◆ **Task prompt**:
List every reputation figure given in the forum thread on deleting rows in Hive, in order of appearance.

◆ **Exercise passage**:
Reputation: 369
I'm a newbie with hadoop & hive. I want to delete certain rows in my database - which is on hive-hadoop. I know its not supported out of the box, and that hadoop is a read only file system. I'm curious about what are the best approaches for accomplishing this. If anyone has done this before, can they share their learnings/procedures?
Thanks!
Upvotes: 4
Views: 39764
Reputation: 41
INSERT OVERWRITE TABLE mytable SELECT * FROM mytable WHERE 1=0;
The above query first deletes the data files, as OVERWRITE
option is specified in the query. Next it will execute SELECT
to read the records from the table, as condition fails, SELECT
query will get zero records and insert zero records into the table.
Upvotes: 4
Reputation: 21
Or you could insert the rest of of rows (i.e., those you want to keep) into another table and then drop the old table.
Upvotes: 1
Reputation: 1630
In Big Data there really aren't deletes. That said, you can overwrite your table or partition if it isn't too big, or isolate your deletes to a particular partition like JamCon suggests.

◆ **Source information**:
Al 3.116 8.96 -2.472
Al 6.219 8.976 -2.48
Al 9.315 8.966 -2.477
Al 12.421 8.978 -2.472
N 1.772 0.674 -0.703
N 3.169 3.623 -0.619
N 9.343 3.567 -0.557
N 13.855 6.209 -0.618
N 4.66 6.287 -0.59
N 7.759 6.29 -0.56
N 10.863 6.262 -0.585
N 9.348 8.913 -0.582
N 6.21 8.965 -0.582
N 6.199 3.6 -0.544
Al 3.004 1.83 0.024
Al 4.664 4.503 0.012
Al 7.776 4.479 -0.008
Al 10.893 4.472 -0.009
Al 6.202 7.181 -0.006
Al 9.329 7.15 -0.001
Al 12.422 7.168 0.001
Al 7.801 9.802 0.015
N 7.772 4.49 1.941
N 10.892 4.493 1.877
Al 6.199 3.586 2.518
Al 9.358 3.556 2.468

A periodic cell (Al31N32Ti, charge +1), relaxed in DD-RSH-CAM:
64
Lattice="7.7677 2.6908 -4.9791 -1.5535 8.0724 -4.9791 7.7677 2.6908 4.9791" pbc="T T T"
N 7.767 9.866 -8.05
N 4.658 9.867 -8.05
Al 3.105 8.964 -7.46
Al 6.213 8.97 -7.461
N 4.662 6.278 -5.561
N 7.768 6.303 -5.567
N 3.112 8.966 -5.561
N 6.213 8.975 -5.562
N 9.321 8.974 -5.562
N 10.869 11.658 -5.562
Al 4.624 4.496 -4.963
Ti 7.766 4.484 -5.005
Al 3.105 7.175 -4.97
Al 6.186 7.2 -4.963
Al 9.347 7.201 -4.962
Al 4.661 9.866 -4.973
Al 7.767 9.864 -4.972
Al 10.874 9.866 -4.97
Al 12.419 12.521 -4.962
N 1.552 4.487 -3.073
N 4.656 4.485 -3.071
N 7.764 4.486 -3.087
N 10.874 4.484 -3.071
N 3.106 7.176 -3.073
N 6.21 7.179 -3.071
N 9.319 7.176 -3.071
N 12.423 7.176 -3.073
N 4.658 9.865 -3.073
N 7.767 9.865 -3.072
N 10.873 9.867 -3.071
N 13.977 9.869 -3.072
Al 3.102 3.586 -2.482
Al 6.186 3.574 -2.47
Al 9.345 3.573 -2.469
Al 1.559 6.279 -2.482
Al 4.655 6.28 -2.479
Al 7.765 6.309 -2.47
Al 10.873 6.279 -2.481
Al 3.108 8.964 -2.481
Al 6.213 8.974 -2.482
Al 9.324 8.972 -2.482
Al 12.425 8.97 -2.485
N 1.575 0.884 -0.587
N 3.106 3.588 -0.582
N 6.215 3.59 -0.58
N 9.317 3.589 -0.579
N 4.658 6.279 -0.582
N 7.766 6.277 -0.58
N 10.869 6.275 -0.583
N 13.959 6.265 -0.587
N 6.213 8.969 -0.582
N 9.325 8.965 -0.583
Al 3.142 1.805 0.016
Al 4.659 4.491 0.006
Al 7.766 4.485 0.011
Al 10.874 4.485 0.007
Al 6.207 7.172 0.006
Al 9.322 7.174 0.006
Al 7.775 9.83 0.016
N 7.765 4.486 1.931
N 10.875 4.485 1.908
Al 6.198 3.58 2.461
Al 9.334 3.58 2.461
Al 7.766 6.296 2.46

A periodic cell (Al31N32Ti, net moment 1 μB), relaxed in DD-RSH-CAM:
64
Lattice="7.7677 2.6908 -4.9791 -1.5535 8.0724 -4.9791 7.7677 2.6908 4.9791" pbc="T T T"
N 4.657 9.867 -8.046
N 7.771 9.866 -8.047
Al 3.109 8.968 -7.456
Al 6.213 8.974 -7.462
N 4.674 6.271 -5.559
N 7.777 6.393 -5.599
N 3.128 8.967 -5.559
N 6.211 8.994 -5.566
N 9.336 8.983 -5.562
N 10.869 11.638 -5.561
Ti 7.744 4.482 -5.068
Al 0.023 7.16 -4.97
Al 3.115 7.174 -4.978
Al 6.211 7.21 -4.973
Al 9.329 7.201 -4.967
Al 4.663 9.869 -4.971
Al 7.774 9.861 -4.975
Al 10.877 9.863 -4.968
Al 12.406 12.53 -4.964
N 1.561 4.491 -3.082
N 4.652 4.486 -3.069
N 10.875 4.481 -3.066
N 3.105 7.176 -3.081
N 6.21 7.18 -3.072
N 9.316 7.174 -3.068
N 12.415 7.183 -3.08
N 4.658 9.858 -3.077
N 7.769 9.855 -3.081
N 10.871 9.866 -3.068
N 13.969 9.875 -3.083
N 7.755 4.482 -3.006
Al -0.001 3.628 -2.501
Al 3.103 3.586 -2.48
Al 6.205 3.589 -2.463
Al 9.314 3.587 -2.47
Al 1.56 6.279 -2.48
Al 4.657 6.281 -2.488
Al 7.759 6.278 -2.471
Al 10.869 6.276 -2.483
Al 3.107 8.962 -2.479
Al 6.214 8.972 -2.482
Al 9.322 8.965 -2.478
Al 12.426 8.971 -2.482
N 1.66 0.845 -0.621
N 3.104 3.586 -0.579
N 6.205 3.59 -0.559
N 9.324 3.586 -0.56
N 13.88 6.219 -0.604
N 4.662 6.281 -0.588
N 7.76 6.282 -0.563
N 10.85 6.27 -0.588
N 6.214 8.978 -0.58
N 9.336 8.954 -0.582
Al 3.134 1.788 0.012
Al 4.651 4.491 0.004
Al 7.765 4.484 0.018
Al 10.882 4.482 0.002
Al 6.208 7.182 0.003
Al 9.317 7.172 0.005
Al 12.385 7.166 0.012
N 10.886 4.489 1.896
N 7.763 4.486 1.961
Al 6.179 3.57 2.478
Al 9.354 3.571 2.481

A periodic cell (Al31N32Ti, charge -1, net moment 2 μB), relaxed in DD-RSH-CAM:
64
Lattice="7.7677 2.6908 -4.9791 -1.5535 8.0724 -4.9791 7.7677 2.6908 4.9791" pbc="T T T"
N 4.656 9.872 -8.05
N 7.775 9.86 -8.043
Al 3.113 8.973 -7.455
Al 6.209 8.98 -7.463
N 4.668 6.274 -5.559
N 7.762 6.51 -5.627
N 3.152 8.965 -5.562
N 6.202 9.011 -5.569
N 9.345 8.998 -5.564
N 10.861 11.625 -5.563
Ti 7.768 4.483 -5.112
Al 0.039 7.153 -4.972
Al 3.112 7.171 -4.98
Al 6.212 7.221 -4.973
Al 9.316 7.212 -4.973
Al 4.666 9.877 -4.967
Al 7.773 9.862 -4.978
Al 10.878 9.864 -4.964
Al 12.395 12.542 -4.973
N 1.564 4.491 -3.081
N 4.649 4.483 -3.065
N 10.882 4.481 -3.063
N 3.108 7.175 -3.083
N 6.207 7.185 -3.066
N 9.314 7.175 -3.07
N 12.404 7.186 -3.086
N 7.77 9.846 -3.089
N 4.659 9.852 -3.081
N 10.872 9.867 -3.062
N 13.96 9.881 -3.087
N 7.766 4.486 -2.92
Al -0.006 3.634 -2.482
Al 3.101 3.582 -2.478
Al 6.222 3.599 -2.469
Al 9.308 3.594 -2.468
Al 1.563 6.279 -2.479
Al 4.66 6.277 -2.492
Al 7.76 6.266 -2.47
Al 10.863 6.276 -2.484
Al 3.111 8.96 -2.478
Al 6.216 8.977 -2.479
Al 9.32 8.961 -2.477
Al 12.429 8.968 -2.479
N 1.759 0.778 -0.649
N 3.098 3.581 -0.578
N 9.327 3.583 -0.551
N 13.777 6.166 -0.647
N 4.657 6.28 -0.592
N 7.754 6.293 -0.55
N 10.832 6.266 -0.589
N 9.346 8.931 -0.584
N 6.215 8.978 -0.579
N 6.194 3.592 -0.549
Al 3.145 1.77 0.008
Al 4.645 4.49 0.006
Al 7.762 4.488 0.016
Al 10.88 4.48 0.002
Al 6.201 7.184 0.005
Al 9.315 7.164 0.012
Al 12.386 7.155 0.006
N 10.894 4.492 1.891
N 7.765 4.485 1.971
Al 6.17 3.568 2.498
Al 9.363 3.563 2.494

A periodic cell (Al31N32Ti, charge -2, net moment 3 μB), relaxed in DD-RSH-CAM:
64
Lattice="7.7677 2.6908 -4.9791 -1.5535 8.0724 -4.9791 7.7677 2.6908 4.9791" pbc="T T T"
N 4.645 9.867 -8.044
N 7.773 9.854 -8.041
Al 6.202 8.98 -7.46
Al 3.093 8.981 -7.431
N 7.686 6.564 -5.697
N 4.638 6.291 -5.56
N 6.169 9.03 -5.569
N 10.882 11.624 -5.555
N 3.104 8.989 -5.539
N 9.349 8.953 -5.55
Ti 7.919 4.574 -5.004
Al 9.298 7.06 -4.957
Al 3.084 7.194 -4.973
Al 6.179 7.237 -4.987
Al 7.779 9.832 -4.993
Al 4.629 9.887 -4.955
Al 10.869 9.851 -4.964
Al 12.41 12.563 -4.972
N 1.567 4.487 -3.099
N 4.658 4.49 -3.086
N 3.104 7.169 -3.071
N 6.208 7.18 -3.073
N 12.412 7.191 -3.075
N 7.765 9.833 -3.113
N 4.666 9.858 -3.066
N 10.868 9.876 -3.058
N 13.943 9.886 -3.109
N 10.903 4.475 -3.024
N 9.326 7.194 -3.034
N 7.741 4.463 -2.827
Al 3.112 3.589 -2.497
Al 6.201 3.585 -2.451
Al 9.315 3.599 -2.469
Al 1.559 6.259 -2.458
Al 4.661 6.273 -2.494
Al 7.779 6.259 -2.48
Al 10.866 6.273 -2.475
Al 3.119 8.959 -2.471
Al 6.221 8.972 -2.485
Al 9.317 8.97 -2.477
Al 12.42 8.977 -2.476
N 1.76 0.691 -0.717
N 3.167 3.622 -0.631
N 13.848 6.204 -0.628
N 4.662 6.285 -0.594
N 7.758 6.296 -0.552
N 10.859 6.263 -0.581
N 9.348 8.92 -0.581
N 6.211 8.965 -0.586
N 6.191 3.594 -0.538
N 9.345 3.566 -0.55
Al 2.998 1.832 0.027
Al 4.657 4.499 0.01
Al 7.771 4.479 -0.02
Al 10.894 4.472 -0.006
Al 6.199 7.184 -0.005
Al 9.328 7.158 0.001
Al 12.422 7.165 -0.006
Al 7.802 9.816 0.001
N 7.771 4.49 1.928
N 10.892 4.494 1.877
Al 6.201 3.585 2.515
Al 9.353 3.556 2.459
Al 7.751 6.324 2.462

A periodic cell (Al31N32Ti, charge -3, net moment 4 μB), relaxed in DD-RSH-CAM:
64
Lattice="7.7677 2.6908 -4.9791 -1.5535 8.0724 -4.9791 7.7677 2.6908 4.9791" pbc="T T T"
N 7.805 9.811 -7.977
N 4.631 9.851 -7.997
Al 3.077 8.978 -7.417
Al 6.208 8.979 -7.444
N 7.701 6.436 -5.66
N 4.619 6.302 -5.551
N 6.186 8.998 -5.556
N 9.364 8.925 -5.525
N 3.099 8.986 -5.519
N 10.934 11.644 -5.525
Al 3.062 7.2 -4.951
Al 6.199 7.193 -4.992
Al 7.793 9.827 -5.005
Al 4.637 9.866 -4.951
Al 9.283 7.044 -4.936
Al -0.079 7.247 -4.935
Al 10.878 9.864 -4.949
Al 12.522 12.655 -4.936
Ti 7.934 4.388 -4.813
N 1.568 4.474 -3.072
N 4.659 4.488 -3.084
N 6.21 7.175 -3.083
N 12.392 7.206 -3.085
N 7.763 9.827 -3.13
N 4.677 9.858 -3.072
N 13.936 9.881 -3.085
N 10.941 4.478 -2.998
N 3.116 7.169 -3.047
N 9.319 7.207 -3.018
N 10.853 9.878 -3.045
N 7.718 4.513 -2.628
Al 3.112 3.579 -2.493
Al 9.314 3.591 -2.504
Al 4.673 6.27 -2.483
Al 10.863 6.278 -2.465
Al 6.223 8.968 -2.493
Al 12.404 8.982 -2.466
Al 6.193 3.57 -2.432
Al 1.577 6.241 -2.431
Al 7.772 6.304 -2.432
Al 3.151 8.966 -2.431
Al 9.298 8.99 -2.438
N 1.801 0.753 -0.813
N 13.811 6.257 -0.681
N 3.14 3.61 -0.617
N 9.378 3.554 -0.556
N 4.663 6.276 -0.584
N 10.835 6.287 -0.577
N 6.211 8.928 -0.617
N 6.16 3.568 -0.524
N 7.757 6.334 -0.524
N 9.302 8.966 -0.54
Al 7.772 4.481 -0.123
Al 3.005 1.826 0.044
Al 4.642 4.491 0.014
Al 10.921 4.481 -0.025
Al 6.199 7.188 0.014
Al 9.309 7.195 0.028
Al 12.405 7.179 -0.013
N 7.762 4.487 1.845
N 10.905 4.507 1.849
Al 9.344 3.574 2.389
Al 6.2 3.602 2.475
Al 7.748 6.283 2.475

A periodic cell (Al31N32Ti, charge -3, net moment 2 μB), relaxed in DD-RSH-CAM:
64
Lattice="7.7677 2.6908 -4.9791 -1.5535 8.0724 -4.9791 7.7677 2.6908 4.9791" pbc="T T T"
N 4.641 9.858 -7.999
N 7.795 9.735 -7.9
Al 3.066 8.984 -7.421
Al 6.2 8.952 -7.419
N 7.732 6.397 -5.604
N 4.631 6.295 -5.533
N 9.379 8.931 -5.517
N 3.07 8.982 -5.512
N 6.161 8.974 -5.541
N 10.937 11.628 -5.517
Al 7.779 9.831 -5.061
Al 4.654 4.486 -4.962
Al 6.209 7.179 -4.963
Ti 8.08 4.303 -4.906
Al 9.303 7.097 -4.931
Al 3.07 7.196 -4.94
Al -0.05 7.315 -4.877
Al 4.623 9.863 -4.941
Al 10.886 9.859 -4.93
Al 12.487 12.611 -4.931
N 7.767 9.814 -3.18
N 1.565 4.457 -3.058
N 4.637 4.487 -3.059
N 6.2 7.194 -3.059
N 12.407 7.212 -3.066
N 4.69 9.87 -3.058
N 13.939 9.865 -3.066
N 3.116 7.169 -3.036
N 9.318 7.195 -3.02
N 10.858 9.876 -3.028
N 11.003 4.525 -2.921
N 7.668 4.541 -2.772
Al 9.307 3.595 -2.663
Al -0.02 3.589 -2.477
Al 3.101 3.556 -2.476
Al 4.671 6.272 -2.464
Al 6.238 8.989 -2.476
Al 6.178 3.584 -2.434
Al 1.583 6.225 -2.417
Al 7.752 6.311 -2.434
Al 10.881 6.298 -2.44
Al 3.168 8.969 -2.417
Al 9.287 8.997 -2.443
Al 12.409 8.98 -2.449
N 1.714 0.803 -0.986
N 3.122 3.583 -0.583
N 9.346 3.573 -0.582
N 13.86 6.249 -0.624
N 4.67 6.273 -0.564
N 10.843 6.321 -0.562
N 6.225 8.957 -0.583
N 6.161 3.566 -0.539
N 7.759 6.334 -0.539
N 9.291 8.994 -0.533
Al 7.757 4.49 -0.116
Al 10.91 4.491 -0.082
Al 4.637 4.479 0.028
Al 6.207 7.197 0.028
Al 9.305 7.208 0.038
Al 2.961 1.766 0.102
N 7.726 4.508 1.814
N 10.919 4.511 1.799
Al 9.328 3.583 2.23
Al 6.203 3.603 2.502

◆ **Answer space**:
369, 41, 21, 1630